* TRY IT: Find each line below containing the word "without" and copy it.

Stored data:
Simulation summary

Compound; Symmetry; System; Method; Remark; Result; measured
ilmenite-type MnNiO₃; R-3, rhombohedral; uniaxial strain ε = +3% along [1-100]; DFT-PBE; not the ground state; "length of lattice vector a 5.060 Å; c lattice constant 13.53 Å; crystal density 5.474 g/cc; average nearest-neighbour interatomic distance 1.940 Å; distance from manganese to the closest atom in its first coordination shell 1.916 Å; maximum distance from Mn to its first-shell neighbors 1.965 Å"; unstrained MnNiO3 (ilmenite, R-3): a = 4.905 Å (298 K)
Na2MnVF7; Imma; -; PBE+U; -; maximum local spin moment 4.670 μB; -
NaLaHf₂O₆; I-42m, tetragonal; -; DFT-PBEsol; doubtful; average electron effective mass 1.19 m_0; -
Mn₂Fe₃Co₃; Pmm2, orthorhombic; uniaxial strain ε = +2.4% along [100]; DFT-PBEsol; doubtful; theoretical bandgap energy 0.00 eV; -
hcp Cu; -; under 3 GPa pressure; DFT-PBE; without LO-TO splitting; highest-frequency Γ mode without LO–TO splitting 281 cm⁻¹; -
WC; Fm-3m; -; r²SCAN+D3(BJ)-ATM+SOC; without LO-TO splitting; highest-frequency Γ mode without LO–TO splitting 389 cm⁻¹; -
SnSi₃Ge₄; Amm2, orthorhombic; under 4 GPa pressure; PET-MAD-S 1.6 (machine-learned potential); -; average volume per atom 22.0 A^3/atom; -
BaSrFeBiO₆; F-43m, cubic; +1.2% (001) biaxial strain; DFT (LDA); not the ground state; maximum local spin moment 2.480 μB; -
LaSnAlTiO6; F-43m; -2.4% uniaxial strain along [001]; DFT-PBEsol; -; "mh* (harmonic average over directions) 0.559 m_0; strain energy 5.531 meV atom⁻¹; applied uniaxial stress (σ > 0 for tension) -6.549 GPa"; -
LaScNiO₄; I4mm, tetragonal; under 6 GPa pressure; DFT-PBEsol; -; "length of lattice vector a 3.630 Å; c lattice constant 11.93 Å; crystal density 6.476 g/cc; average nearest-neighbour interatomic distance 1.964 Å; distance from scandium to the closest atom in its first coordination shell 2.023 Å; maximum distance from Sc to its first-shell neighbors 2.023 Å"; -
CuIn; Pm-3m, cubic; -; WC; doubtful; mean Fermi velocity ⟨vF⟩ 11.66 10⁵ m/s; -
Sc₂YN₃; Immm, orthorhombic; -; DFT-r2SCAN; -; formation energy per atom -2.06 eV per atom; -
K₃TaNb₂O₉; Cm, monoclinic; +3% (001) biaxial strain, out-of-plane dimension fixed; DFT-PBEsol; -; "average nearest-neighbour interatomic distance 2.077 Å; distance from oxygen to the closest atom in its first coordination shell 1.874 Å; maximum distance from O to its first-shell neighbors 2.268 Å"; -
CuAu-ordered AlGaN₂; P-4m2, tetragonal; -; r²SCAN+rVV10; -; theoretical minimum direct energy gap 3.127 eV; -
GeSi₅C₅Sn; Pm, monoclinic; -; PBE+D3(BJ); -; average DOS within approximately ±0.4 eV of the Fermi level 0.108 states/eV per atom; -
BaGdSi₄; Immm, orthorhombic; -1% (010) biaxial strain; SevenNet-0 (machine-learned potential); doubtful: it relaxed to a cell whose proportions differ from the given one's by over 8%; "strain energy 1.179 meV atom⁻¹; average of the two in-plane principal stresses (tension taken as positive) -0.853 GPa"; -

r²SCAN gives Ca2PdTl (#225) a magnetic moment of 0.00 Bohr magnetons per atom.
r2SCAN+rVV10 gives MgInAlO4 (#10) a formation energy from the elements of -2.74 eV per atom.
HSE06+D3 predicts that ThCuAsO (#129) has a magnetic moment of 0.00 Bohr magnetons per atom.
r2SCAN+rVV10 predicts that the BaCuAs(10-11) surface (#194) has a surface energy of 0.85 J m-2.
RPBE gives the (001) surface of FeCoP4 (P21/c) a ΔE_H (RPBE) of -0.26 eV.
HSE06 configuration-coordinate curves (equal parabolas), with PBE+U band edges corrected to HSE06 gives Ca in Al15Ga21N36 a nonradiative hole capture barrier of 0.140 eV.
HSE06 predicts that PbSnI4 (C2/m) has a calculated band gap of 2.59 eV.
r²SCAN gives SrNi3Zn2 (#191) a V/N of 15.4 Å^3/atom.
HSE06 defect energies in mass action predicts that hexagonal 4H-SiC with Al at a doping level of 10^19.65 cm⁻³ (growth conditions: 1750 °C, anion share 0.8) has a common logarithm of the number of holes per cubic centimeter of 18.48, a compensating charge density (log10 of the value in cm⁻³) of 16.33 and a chemical potential excess over saturation of -0.0274 eV.
RPBE gives the (11-21) surface of LuOsGe (P-62m) a RPBE E_ads(N2, molecular) of -0.42 eV.
r²SCAN gives KSiBO4 (#149) a magnetic moment of 0.00 Bohr magnetons per atom.
r2SCAN, with faces that a learned potential relaxed and DFT didn't gives V2ZnGaN (P3m1) a 5 nm particle formation energy from slabs optimized with a machine learning potential rather than DFT of -0.458 eV per atom.
r²SCAN predicts that Th2FeNiI (#187) has an average surface energy γ_avg of the Wulff particle of 0.69 J m-2, a relative area of the most exposed facet family in the Wulff construction of 53 %, a Wulff shape flatness of 2.59, a degree of elongation of the equilibrium particle shape of 1, a Wulff crystal sphericity of 0.81 and an E_f of a 5 nm nanoparticle of -0.303 eV per atom.
HSE06+D3 gives CuBe2GaSe4 (#121) a V/N of 18.7 Å^3/atom.
r2SCAN+rVV10 gives CsCu3O2 (#164) a magnetic moment of 0.00 Bohr magnetons per atom.
GGA-PBE gives LaZrRe4 (#164) a formation energy from the elements of -0.09 eV per atom.
r²SCAN predicts that Rh7Zn4P6 (#229) has a mass per unit volume of 8.25 g/cm3, an energy above the convex hull of competing phases of 115 meV atom⁻¹, a cohesion energy of 4.33 eV per atom and an electronic density of states at the Fermi level N(EF) of 0.23 per eV per atom.
r²SCAN gives the Ba2La5Cu12(0001) surface (#191) a work function φ of 2.61 eV.
Our DFT code (r2SCAN) gives a crystal of WS2 with niobium doping of 10^20.65 per cm³, thermally annealed at 600 °C following 950 °C growth at anion share 0.6 under hydrogen at 10^−3.5 bar (remark: hydrogen from H2 or its compound with the anion, whichever gives it the lower chemical potential) a common logarithm of the number of holes per cubic centimeter of 20.65, an acceptor ionization energy EA of 0.110 eV, a log10 concentration at the solubility limit (at./cm³) of 20.65 and a chemical potential excess over saturation of -0.00100 eV.
r²SCAN gives Cs4Sb2O5 (#38) a mass per unit volume of 4.57 g/cm3, an energy above the convex hull of competing phases of 51 meV atom⁻¹ and a cohesion energy of 3.60 eV per atom.
GGA-PBE predicts that the B2 PdBe(210) surface has a work function φ of 4.58 eV.
r²SCAN predicts that the Pt3Ga7(211) surface (#229) has a work function φ of 4.34 eV.
VASP (PBEsol) predicts that SnSe, doped with 10^19 cm⁻³ Li, grown at 500 °C with anion share 1 and 10^0 bar of hydrogen (remark: in holes, at the solubility limit) has a log10 of the maximum achievable doping in cm⁻³ of 20.45.
vdW-DF-cx predicts that ThSn2O4 (#139) has a magnetic moment of 0.00 Bohr magnetons per atom.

Simulation summary

rock-salt BaSe (space group Fm-3m) by PBEsol → mean electron effective mass 0.39 m_e
c-boron monophosphide, under 2 GPa pressure by GFN1-xTB (tight binding) → mean electron effective mass 0.52 m_e; vs measured: BP (zincblende, F-43m) at ambient pressure: electron mass = 0.67 m_e (300 K)
SnSi3O8 (space group Immm) by PBEsol → mean electron effective mass 0.34 m_e
AlBNAs (space group R3m) by PBE+rVV10L (remark: doubtful: the gap is so narrow that the bands may be inverted) → mean electron effective mass 0.35 m_e
AgAuS (space group Cmcm) by PBEsol → mean electron effective mass 0.11 m_e
zinc-blende ZnS (space group F-43m), +1.5% biaxial strain in the (001) plane by WC → mean electron effective mass 0.16 m_e; vs measured: unstrained ZnS (zincblende, F-43m): electron mass = 0.34 m_e (average mass at zone centre)
wurtzite MgTe (space group P63mc) by PW91 → mean electron effective mass 0.17 m_e
cubic barium difluoride (space group Fm-3m) by GLLB-SC → mean electron effective mass 0.52 m_e
RbBiS2 (space group R-3m) by LDA → mean electron effective mass 0.22 m_e
CaAgTeF (space group P4/nmm) by PBEsol → mean electron effective mass 0.21 m_e
3C-carborundum, biaxial ε∥ = +1%, (110) plane by SCAN → mean electron effective mass 0.29 m_e; vs measured: unstrained SiC (zincblende, F-43m): electron mass = 0.31 m_e
B4 zinc(II) oxide, under 4 GPa pressure by PBE+D3(BJ) → mean electron effective mass 0.15 m_e; vs measured: ZnO (P63mc) at ambient pressure: electron mass = 0.24 mₑ
lanthanum oxytelluride (La2O2Te) (space group I4/mmm) by PBE → mean electron effective mass 0.60 m_e
calcium metatantalate (CaTa2O6) (space group P-31m) by PBEsol → mean electron effective mass 1.32 m_e
barium carbonate (BaCO3) (space group R3m), +4.5% [0001] uniaxial strain, lateral dimensions fixed by PBEsol → mean electron effective mass 0.82 m_e
ScAlN2 (space group R-3m), biaxial ε∥ = +0.8%, (0001) plane by GLLB-SC → mean electron effective mass 0.42 m_e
Computed values

PET-MAD-S 1.6 (machine-learned potential) predicts that AgGaHf4N2 (P-6m2) has a Hill shear modulus of 68.08 GPa, a VRH-averaged elastic modulus E of 176.8 GPa, a C11 of 263.2 GPa, a C12 of 80.64 GPa, a C13 of 99.20 GPa and a C33 of 233.7 GPa.
HSE06 gives La4S2TeSeH4 (C2/m) (+1.6% biaxial strain in the (001) plane) a computed minimum direct band gap of 2.904 eV.
r2SCANh predicts that CdHg3Te6Zn2 (P3m1) has a computed electronic band gap of 0.75 eV.
MACE-MPA-0 (machine-learned potential) predicts that BiHgSb (P3m1) (remark: doubtful: it relaxed to a cell whose proportions differ from the given one's by over 8%) has a mean atomic volume of 33.8 A^3/atom.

Q: What does DFT (r2SCAN) give for a Ga atom (bonded to 4 O; 2.72 Å from the defect) at interstitial H (charge -1; as H on metal; nearest metals Ga at 1.8 Å, Zn at 1.8 Å, Zn at 2.0 Å, Ga at 2.7 Å and In at 3.5 Å) in amorphous InGaZnO4 generated with a cooling rate of 270 K/ps (remark: such values missed their lab check; a learned potential made the glass; usually not the lowest form at this charge)?
A: The ⁷¹Ga quadrupole coupling constant (C_Q) is 22.6 MHz and the EFG asymmetry parameter η is 0.12.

* REPLY TO THE EXERCISE:
hcp Cu; -; under 3 GPa pressure; DFT-PBE; without LO-TO splitting; highest-frequency Γ mode without LO–TO splitting 281 cm⁻¹; -
WC; Fm-3m; -; r²SCAN+D3(BJ)-ATM+SOC; without LO-TO splitting; highest-frequency Γ mode without LO–TO splitting 389 cm⁻¹; -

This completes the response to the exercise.